Standardized precipitation evapotranspiration index

To objectively quantify the drought at the research site, we used the Standardized Precipitation Evapotranspiration Index (SPEI)104. The SPEI takes into account both changes in temperature, i.e. potential evapotranspiration, and precipitation when evaluating water conditions. Studies have demonstrated that the response of vegetation to water conditions can vary significantly, with some effects being observed within a few months and others taking several years to manifest105,106. The SPEI can be used to study vegetation response across different timescales due to its capability of considering different aggregation periods. We used a dataset tailored to the ICOS sites with daily temporal resolution and constructed based on the E-OBS52 dataset. For transparency, we state that the authors of this study are also part of the authors of the dataset. For a detailed description of the methodology used to create the drought indices, we refer to the data descriptor76.

Statistical analysis

We used regression analysis to investigate the relationship between GPP and potential predictors. Predictors were selected according to the equation of photosynthesis, which states that both water and photons are needed to absorb \(\hbox {CO}_{2}\) from the atmosphere. Consequently, measurements of Photosynthetically Active Photon Flux Density (PPFD) were used as a predictor for light energy and upscaled soil water content measurements from \(50\,\hbox {cm}\) (SWC_50) were used as a predictor for water availability. Additionally, we tested, whether drought indices could be useful predictors for including climatological effects into the models.

We use restricted cubic spline (RCS) regression to account for potential non-linear relationships. Cubic spline regression is basically a series of piecewise cubic polynomials in which the number of pieces is defined by so-called knots and constructed so that the function is smooth. They are restricted to be linear for \(x<k_{min}\) and \(x>k_{max}\) to optimize their behaviour in the tails107. The equation has the form of:

$$\begin{aligned} g(y) = \beta _0 + \beta _1x + \sum ^{k-1}_{i=2} \beta _i \cdot C_i(x), \end{aligned}$$
(1)

where g is a link function and \(C_i(x)\) is the cubic component108. It has been shown that the position of the knots is not very sensitive109 so default quantiles can be used. In practice, a number of 3 – 5 knots is usually used109,110.

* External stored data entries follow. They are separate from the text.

Relaxed structures: B2CS

Films of B2CS with (11-20) faces were cut to different thicknesses. Each has the bulk's composition, and bare surfaces. Indices refer to the conventional cell of the ordered crystal (R3m). The in-plane lattice was held at the bulk's, and all atoms relaxed.

The (11-20) surface of B2CS (R3m), 4.3 Å film, relaxed in PBEsol (VASP):
12
Lattice="5.2108 0.0005 0 -1.6041 4.7428 0 0 0 15.8908" pbc="T T F"
S -0.721 4.191 6.289
C 2.789 1.644 6.646
B 4.059 2.413 6.692
B 2.647 0.147 6.929
S 0.115 1.784 7.945
B 2.068 2.408 7.945
C 1.949 4.049 7.945
B 3.469 4.616 7.945
B 2.647 0.147 8.962
C 2.789 1.644 9.244
B 4.059 2.413 9.199
S -0.721 4.191 9.602

The (11-20) surface of B2CS (R3m), 5.8 Å film, relaxed in PBEsol (VASP):
16
Lattice="5.2108 0.0005 0 -1.6041 4.7428 0 0 0 17.3362" pbc="T T F"
S -0.738 4.181 6.272
C 2.758 1.672 6.732
B 4.035 2.389 6.662
B 2.692 0.176 6.993
S 0.09 1.77 7.896
B 2.03 2.452 7.932
C 1.931 4.078 7.93
B 3.433 4.627 7.851
B 2.832 0.08 9.404
C 2.733 1.707 9.407
S -0.712 4.141 9.44
B 4.235 2.256 9.485
B 1.89 2.548 10.343
C 1.956 4.044 10.605
B 4.837 0.018 10.674
S 0.064 1.809 11.064

The (11-20) surface of B2CS (R3m), 7.2 Å film, relaxed in PBEsol (VASP):
20
Lattice="5.2108 0.0005 0 -1.6041 4.7428 0 0 0 18.7816" pbc="T T F"
S -0.751 4.179 6.252
B 4 2.395 6.63
C 2.735 1.674 6.715
B 2.7 0.194 7.009
B 3.436 4.64 7.85
S 0.08 1.778 7.865
B 2.047 2.439 7.996
C 1.93 4.088 7.979
B 2.898 0.093 9.391
C 2.666 1.754 9.391
B 4.181 2.242 9.391
S -0.723 4.128 9.391
B 2.047 2.439 10.785
C 1.93 4.088 10.802
S 0.08 1.778 10.917
B 3.436 4.64 10.932
B 2.7 0.194 11.772
C 2.735 1.674 12.066
B 4 2.395 12.151
S -0.751 4.179 12.53

The (11-20) surface of B2CS (R3m), 8.7 Å film, relaxed in PBEsol (VASP):
24
Lattice="5.2108 0.0005 0 -1.6041 4.7428 0 0 0 20.227" pbc="T T F"
S -0.761 4.181 6.241
B 3.997 2.4 6.635
C 2.734 1.677 6.752
B 2.692 0.193 7.024
B 3.416 4.641 7.83
S 0.079 1.779 7.853
B 2.04 2.446 8.022
C 1.918 4.089 7.987
B 2.899 0.089 9.428
C 2.68 1.756 9.424
B 4.185 2.258 9.385
S -0.731 4.136 9.361
B 2.097 2.461 10.799
C 1.878 4.127 10.803
B 3.383 4.63 10.842
S 0.071 1.764 10.866
B 2.842 0.075 12.205
C 2.72 1.718 12.24
B 4.218 2.27 12.397
S -0.723 4.15 12.374
B 1.89 2.565 13.203
C 1.932 4.049 13.475
B 4.799 0.029 13.592
S 0.041 1.81 13.986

We used Akaike’s Information Criterion (AIC) to find optimal number of knots and to compare the overall performance of the regression models. AIC is a measure of relative quality of statistical models that takes into account both best fit and complexity of the model. Due to the latter it is also suited to compare models with different complexity, i.e. amount of parameters, to identify whether the incremental complexity is worth it. AIC is calculated as follows:

$$\begin{aligned} AIC = 2k - 2ln(\hat{L}) \end{aligned}$$
(2)

where k is the number of parameters in the model and L is the maximized value of the likelihood function of the model. A lower AIC is considered to be a better trade-off between model fit and degrees of freedom spent compared to a model with higher AIC.

We calculated \(\chi ^2\) to determine feature importance of the predictors110:

$$\begin{aligned} \chi ^2 = \hat{\beta }_{S}^\top \widehat{\Sigma }_{S}^{-1}\hat{\beta }_S \end{aligned}$$
(3)

where S is a set of terms associated with the sub-model tested, \(\beta _S\) is the corresponding subset of coefficient estimates and \(\widehat{\Sigma }_{S}\) is their covariance matrix. The sub-model is a version of the full model without the predictor in question. This is equivalent to perform a F-Test on the significance of a predictor multiplied by the degrees of freedom, and the resulting \(\chi ^2\) statistic is here the feature importance. Likewise, we expressed the degree of non-linearity of a predictor as the ratio between its splines’ partial sum of squares and the partial sum of squares of both, the linear and the splines term of that predictor109.